A three pronged plan of attack
The report calls for a three pronged approach to help oversee the future of crowdfunding in Europe:
First pillar = Regulation
“Crowdfunding intermediaries should establish criteria for all types of consumer protection, including security of information, financial control and transparency and fraud prevention.
Second pillar = Education
“For crowdfunding to flourish, we believe a pan-European educational forum is necessary to educate stakeholders, funders and entrepreneurs on the benefits of the industry and the different business models of crowd funding.”
Third pillar = Research
“The industry should drive academic and third part research…. Crowdfunding operators should should provide data sets to further industry research; the industry needs to find a transparent and open approach. Public reporting and research will drive competition and innovation within the industry.”

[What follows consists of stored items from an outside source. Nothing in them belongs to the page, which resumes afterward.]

Relaxed structures: CoNi5Cu4

Films of CoNi5Cu4 with (110) faces were cut to different thicknesses. Each has the bulk's composition, and bare surfaces. The in-plane lattice was held at the bulk's, and all atoms relaxed.

The (110) surface of CoNi5Cu4 (P4/mmm), 3.5 Å film, spin-polarized, relaxed in r2SCAN:
20
Lattice="17.5586 0 0 0 3.5154 0 0 0 14.7462" pbc="T T F"
Ni 1.664 0 6.537
Ni 15.895 0 6.537
Co 0 1.758 6.545
Cu 3.417 1.758 6.491
Cu 6.987 1.758 6.505
Cu 10.572 1.758 6.505
Cu 14.142 1.758 6.491
Ni 5.196 0 6.592
Ni 8.779 0 6.591
Ni 12.363 0 6.592
Co 0 0 8.202
Cu 6.987 0 8.242
Cu 10.572 0 8.242
Ni 1.664 1.758 8.209
Ni 5.196 1.758 8.154
Ni 8.779 1.758 8.155
Ni 12.363 1.758 8.154
Ni 15.895 1.758 8.209
Cu 3.417 0 8.255
Cu 14.142 0 8.255

The (110) surface of CoNi5Cu4 (P4/mmm), 3.5 Å film, spin-polarized, relaxed in PBEsol:
20
Lattice="17.57 0 0 0 3.4909 0 0 0 14.7462" pbc="T T F"
Ni 1.695 0 6.548
Ni 15.875 0 6.548
Cu 3.466 1.745 6.496
Cu 7.01 1.745 6.499
Cu 10.56 1.745 6.499
Cu 14.104 1.745 6.496
Ni 5.236 0 6.593
Ni 8.785 0 6.591
Ni 12.334 0 6.593
Co 0 1.745 6.603
Co 0 0 8.143
Cu 3.466 0 8.25
Cu 7.01 0 8.247
Cu 10.56 0 8.247
Cu 14.104 0 8.25
Ni 1.695 1.745 8.198
Ni 5.236 1.745 8.153
Ni 8.785 1.745 8.155
Ni 12.334 1.745 8.153
Ni 15.875 1.745 8.198

The (110) surface of CoNi5Cu4 (P4/mmm), 5.2 Å film, spin-polarized, relaxed in r2SCAN:
30
Lattice="17.5586 0 0 0 3.5154 0 0 0 16.4925" pbc="T T F"
Ni 1.699 0 6.545
Ni 5.249 0 6.546
Ni 8.779 0 6.545
Ni 12.31 0 6.546
Ni 15.859 0 6.545
Co 0 1.758 6.531
Cu 3.482 1.758 6.489
Cu 7.009 1.758 6.513
Cu 10.55 1.758 6.513
Cu 14.076 1.758 6.489
Co 0 0 8.246
Cu 3.492 0 8.246
Cu 7.011 0 8.246
Cu 10.548 0 8.246
Cu 14.067 0 8.246
Ni 1.707 1.758 8.246
Ni 5.236 1.758 8.246
Ni 8.779 1.758 8.246
Ni 12.322 1.758 8.246
Ni 15.852 1.758 8.246
Ni 1.699 0 9.948
Ni 5.249 0 9.946
Ni 8.779 0 9.947
Ni 12.31 0 9.946
Ni 15.859 0 9.948
Co 0 1.758 9.961
Cu 3.482 1.758 10.003
Cu 7.009 1.758 9.979
Cu 10.55 1.758 9.979
Cu 14.076 1.758 10.003

The (110) surface of CoNi5Cu4 (P4/mmm), 5.2 Å film, spin-polarized, relaxed in PBEsol:
30
Lattice="17.57 0 0 0 3.4909 0 0 0 16.4925" pbc="T T F"
Ni 1.674 0 6.536
Ni 15.896 0 6.536
Cu 3.474 1.745 6.485
Cu 7.006 1.745 6.512
Cu 10.564 1.745 6.512
Cu 14.096 1.745 6.485
Ni 5.239 0 6.563
Ni 8.785 0 6.561
Ni 12.331 0 6.563
Co 0 1.745 6.578
Co 0 0 8.246
Cu 3.465 0 8.246
Cu 7.01 0 8.246
Cu 10.56 0 8.246
Cu 14.105 0 8.246
Ni 1.702 1.745 8.246
Ni 5.225 1.745 8.246
Ni 8.785 1.745 8.246
Ni 12.345 1.745 8.246
Ni 15.868 1.745 8.246
Ni 5.239 0 9.929
Ni 8.785 0 9.931
Ni 12.331 0 9.929
Co 0 1.745 9.915
Ni 1.674 0 9.956
Ni 15.896 0 9.956
Cu 3.474 1.745 10.008
Cu 7.006 1.745 9.98
Cu 10.564 1.745 9.98
Cu 14.096 1.745 10.008

The (110) surface of CoNi5Cu4 (P4/mmm), 7.0 Å film, spin-polarized, relaxed in r2SCAN:
40
Lattice="17.5586 0 0 0 3.5154 0 0 0 18.2387" pbc="T T F"
Ni 5.251 0 6.549
Ni 12.308 0 6.549
Co 0 1.758 6.538
Cu 3.478 1.758 6.48
Cu 7.016 1.758 6.492
Cu 10.542 1.758 6.492
Cu 14.08 1.758 6.48
Ni 1.699 0 6.551
Ni 8.779 0 6.554
Ni 15.859 0 6.551
Co 0 0 8.233
Cu 3.502 0 8.235
Cu 7.013 0 8.245
Cu 10.546 0 8.245
Cu 14.056 0 8.235
Ni 1.704 1.758 8.236
Ni 5.254 1.758 8.199
Ni 8.779 1.758 8.207
Ni 12.305 1.758 8.199
Ni 15.854 1.758 8.236
Ni 1.704 0 10.003
Ni 5.254 0 10.04
Ni 8.779 0 10.031
Ni 12.305 0 10.04
Ni 15.854 0 10.003
Co 0 1.758 10.006
Cu 3.502 1.758 10.003
Cu 7.013 1.758 9.994
Cu 10.546 1.758 9.994
Cu 14.056 1.758 10.003
Co 0 0 11.701
Cu 7.016 0 11.747
Cu 10.542 0 11.747
Ni 1.699 1.758 11.688
Ni 5.251 1.758 11.69
Ni 8.779 1.758 11.684
Ni 12.308 1.758 11.69
Ni 15.859 1.758 11.688
Cu 3.478 0 11.758
Cu 14.08 0 11.758

The (110) surface of CoNi5Cu4 (P4/mmm), 7.0 Å film, spin-polarized, relaxed in PBEsol:
40
Lattice="17.57 0 0 0 3.4909 0 0 0 18.2387" pbc="T T F"
Cu 3.48 1.745 6.486
Cu 7.019 1.745 6.501
Cu 10.552 1.745 6.501
Cu 14.09 1.745 6.486
Ni 1.687 0 6.552
Ni 5.254 0 6.568
Ni 8.785 0 6.581
Ni 12.316 0 6.568
Ni 15.883 0 6.552
Co 0 1.745 6.599
Co 0 0 8.214
Cu 3.489 0 8.232
Cu 7.012 0 8.248
Cu 10.558 0 8.248
Cu 14.081 0 8.232
Ni 1.702 1.745 8.245
Ni 5.24 1.745 8.222
Ni 8.785 1.745 8.229
Ni 12.33 1.745 8.222
Ni 15.868 1.745 8.245
Ni 1.702 0 9.994
Ni 5.24 0 10.017
Ni 8.785 0 10.009
Ni 12.33 0 10.017
Ni 15.868 0 9.994
Co 0 1.745 10.025
Cu 3.489 1.745 10.007
Cu 7.012 1.745 9.991
Cu 10.558 1.745 9.991
Cu 14.081 1.745 10.007
Co 0 0 11.64
Cu 7.019 0 11.738
Cu 10.552 0 11.738
Ni 1.687 1.745 11.687
Ni 5.254 1.745 11.671
Ni 8.785 1.745 11.658
Ni 12.316 1.745 11.671
Ni 15.883 1.745 11.687
Cu 3.48 0 11.753
Cu 14.09 0 11.753

Relaxed structures: Pnma Ru4Si3(001) on Fm-3m PbS(100)

4 cells of Ru4Si3(001) on 5 of PbS(100), with [010] along [011]; the film is strained by +4.9% and +1.6% in the plane and −3.0% along its normal. The learned potential PET-MAD placed the film on the substrate, for up to three pairs of terminations. DFT then relaxed up to 6 Å on each side of the interface, with the rest of the substrate held and the rest of the film rigid, and the same atoms of each slab alone.

The interface (40 Pb, 64 Ru, 40 S and 48 Si atoms), relaxed in r2SCAN+rVV10:
192
Lattice="4.2033 0 0 0 21.0166 0 0 0 51.84" pbc="T T F"
S 0.006 0.008 6.842
Pb 2.106 2.104 6.796
S 0.006 4.211 6.842
Pb 2.106 6.307 6.796
S 0.006 8.414 6.842
Pb 2.106 10.511 6.796
S 0.006 12.618 6.842
Pb 2.106 14.714 6.796
S 0.006 16.821 6.842
Pb 2.106 18.917 6.796
S 2.107 2.099 9.573
Pb 0.003 4.201 9.617
S 2.107 6.302 9.573
Pb 0.003 8.404 9.617
S 2.107 10.505 9.573
Pb 0.003 12.607 9.617
S 2.107 14.709 9.573
Pb 0.003 16.811 9.617
S 2.107 18.912 9.573
Pb 0.003 21.014 9.617
S 0 0 12.726
Pb 2.102 2.102 12.726
S 0 4.203 12.726
Pb 2.102 6.305 12.726
S 0 8.407 12.726
Pb 2.102 10.508 12.726
S 0 12.61 12.726
Pb 2.102 14.712 12.726
S 0 16.813 12.726
Pb 2.102 18.915 12.726
Pb 0 0 15.698
S 2.102 2.102 15.698
Pb 0 4.203 15.698
S 2.102 6.305 15.698
Pb 0 8.407 15.698
S 2.102 10.508 15.698
Pb 0 12.61 15.698
S 2.102 14.712 15.698
Pb 0 16.813 15.698
S 2.102 18.915 15.698
S 0 0 18.67
Pb 2.102 2.102 18.67
S 0 4.203 18.67
Pb 2.102 6.305 18.67
S 0 8.407 18.67
Pb 2.102 10.508 18.67
S 0 12.61 18.67
Pb 2.102 14.712 18.67
S 0 16.813 18.67
Pb 2.102 18.915 18.67
Pb 0 0 21.643
S 2.102 2.102 21.643
Pb 0 4.203 21.643
S 2.102 6.305 21.643
Pb 0 8.407 21.643
S 2.102 10.508 21.643
Pb 0 12.61 21.643
S 2.102 14.712 21.643
Pb 0 16.813 21.643
S 2.102 18.915 21.643
S 4.201 20.95 24.443
Pb 2.105 2.168 24.497
S 0 4.15 24.521
Pb 2.105 10.552 24.526
S 0 12.623 24.475
Pb 2.105 14.742 24.524
S 4.202 16.787 24.453
Pb 2.104 18.896 24.505
Pb 2.105 6.318 24.573
S 0.001 8.392 24.576
Pb 0.013 0.56 27.507
S 2.115 6.582 27.541
S 2.118 10.664 27.536
Pb 0.013 8.579 27.681
S 2.116 2.406 27.784
Pb 0.014 12.634 27.768
Pb 0.013 4.637 27.982
S 2.116 14.706 28.093
Pb 0.015 17.157 28.121
S 2.115 19.845 28.164
Ru 2.117 0.772 29.787
Ru 2.116 5.859 29.914
Ru 2.113 10.878 29.911
Si 2.115 13.413 29.931
Ru 2.116 16.32 29.93
Si 2.115 3.209 29.967
Si 2.116 18.668 29.991
Si 2.116 8.337 30.059
Ru 0.013 12.737 30.794
Ru 0.014 2.488 30.91
Ru 0.014 7.723 30.857
Ru 0.014 17.997 30.948
Si 0.015 0.086 31.085
Si 0.015 5.299 31.136
Si 0.013 10.366 31.125
Si 0.014 15.581 31.117
Ru 2.116 19.909 31.919
Ru 2.116 14.539 31.962
Ru 2.116 4.127 32.07
Ru 2.116 9.331 32.126
Ru 2.116 1.486 32.481
Ru 2.115 6.723 32.523
Ru 2.116 11.941 32.503
Ru 2.115 17.218 32.516
Si 0.014 2.602 33.302
Si 0.014 7.856 33.306
Si 0.014 13.073 33.261
Si 0.014 18.365 33.332
Ru 0.014 5.039 33.596
Ru 0.014 10.303 33.603
Ru 0.014 15.507 33.568
Ru 0.014 20.802 33.553
Si 2.116 0.555 34.649
Ru 2.116 19.057 34.65
Ru 2.116 3.272 34.667
Si 2.116 5.811 34.677
Ru 2.116 8.532 34.699
Si 2.116 11.084 34.684
Ru 2.116 13.768 34.671
Si 2.116 16.277 34.659
Ru 0.014 1.546 35.814
Si 0.014 4.134 35.825
Ru 0.014 6.801 35.814
Si 0.014 9.388 35.825
Ru 0.014 12.055 35.814
Si 0.014 14.642 35.825
Ru 0.014 17.309 35.814
Si 0.014 19.896 35.825
Si 2.115 2.437 36.912
Ru 2.116 5.025 36.927
Si 2.115 7.691 36.912
Ru 2.116 10.279 36.927
Si 2.115 12.946 36.912
Ru 2.116 15.534 36.927
Si 2.115 18.2 36.912
Ru 2.116 20.788 36.927
Si 0.011 0.77 38.112
Ru 0.012 3.293 38.109
Si 0.011 6.024 38.112
Ru 0.012 8.547 38.109
Si 0.011 11.278 38.112
Ru 0.012 13.801 38.109
Si 0.011 16.533 38.112
Ru 0.012 19.055 38.109
Ru 2.115 1.541 39.156
Ru 2.115 6.795 39.156
Ru 2.115 12.049 39.156
Ru 2.115 17.303 39.156
Si 2.112 4.002 39.41
Si 2.112 9.256 39.41
Si 2.112 14.51 39.41
Si 2.112 19.765 39.41
Ru 0.013 5.098 40.264
Ru 0.013 10.352 40.264
Ru 0.013 15.607 40.264
Ru 0.013 20.861 40.264
Ru 0.013 2.473 40.755
Ru 0.013 7.727 40.755
Ru 0.013 12.981 40.755
Ru 0.013 18.235 40.755
Si 2.114 1.393 41.689
Si 2.114 6.647 41.689
Si 2.114 11.901 41.689
Si 2.114 17.155 41.689
Ru 2.115 4.154 41.867
Ru 2.115 9.409 41.867
Ru 2.115 14.663 41.867
Ru 2.115 19.917 41.867
Ru 0.009 0.646 42.818
Ru 0.009 5.9 42.818
Ru 0.009 11.154 42.818
Ru 0.009 16.409 42.818
Si 0.012 3.4 42.906
Si 0.012 8.654 42.906
Si 0.012 13.908 42.906
Si 0.012 19.163 42.906
Ru 2.116 2.31 44.036
Ru 2.116 7.564 44.036
Ru 2.116 12.818 44.036
Ru 2.116 18.073 44.036
Si 2.116 5.08 44.169
Si 2.116 10.334 44.169
Si 2.116 15.588 44.169
Si 2.116 20.842 44.169
Si 0.013 1.55 45.065
Ru 0.014 4.23 45.073
Si 0.013 6.804 45.065
Ru 0.014 9.484 45.073
Si 0.013 12.058 45.065
Ru 0.014 14.738 45.073
Si 0.013 17.312 45.065
Ru 0.014 19.992 45.073

The strained slab of Pnma Ru4Si3(001) alone (64 Ru and 48 Si atoms), relaxed in r2SCAN+rVV10:
112
Lattice="4.2033 0 0 0 21.0166 0 0 0 28.8" pbc="T T F"
Si 2.114 3.091 6.812
Si 2.114 8.345 6.812
Si 2.115 13.599 6.812
Si 2.115 18.853 6.812
Ru 2.115 0.548 6.876
Ru 2.115 5.802 6.876
Ru 2.116 11.056 6.876
Ru 2.115 16.31 6.876
Ru 0.013 2.449 7.681
Ru 0.012 7.702 7.681
Ru 0.013 12.956 7.681
Ru 0.013 18.21 7.681
Si 0.013 0.045 8.005
Si 0.012 5.299 8.005
Si 0.014 10.553 8.005
Si 0.013 15.807 8.005
Ru 2.113 4.093 8.936
Ru 2.112 9.347 8.936
Ru 2.113 14.601 8.936
Ru 2.114 19.855 8.936
Ru 2.115 1.476 9.388
Ru 2.115 6.73 9.388
Ru 2.114 11.984 9.388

Why get involved in crowdfunding?
It also shares some interesting thoughts on what motivates people to start crowdfunding. As the digram bellows (reproduced from the report) shows, that motivation differs according to the type of crowdfunding model.
Whilst P2P Lending attracts people motivated by financial return and a more efficient way of lending and borrowing money, other types are more likely to have altruistic appeal.
Broadly, though, motivation (for lenders/investors) can be split into three:
Social return – Funders have an intrinsic motivation to help a particular project succeed.
Material return – Funders receive a product or service in return for their investment but pre-sales crowdfunding means that the investor pays the project in advance to create working capital to actually bring the product to market.
Financial return – A funder invests via a loan or equity based model and collects interest or dividend payments.
Whatever your motivation, the report makes a great introduction to crowdfunding in Europe, covering further categories such as policy discussion, European regulation and legislation and how to implement an operational framework for European crowdfunding.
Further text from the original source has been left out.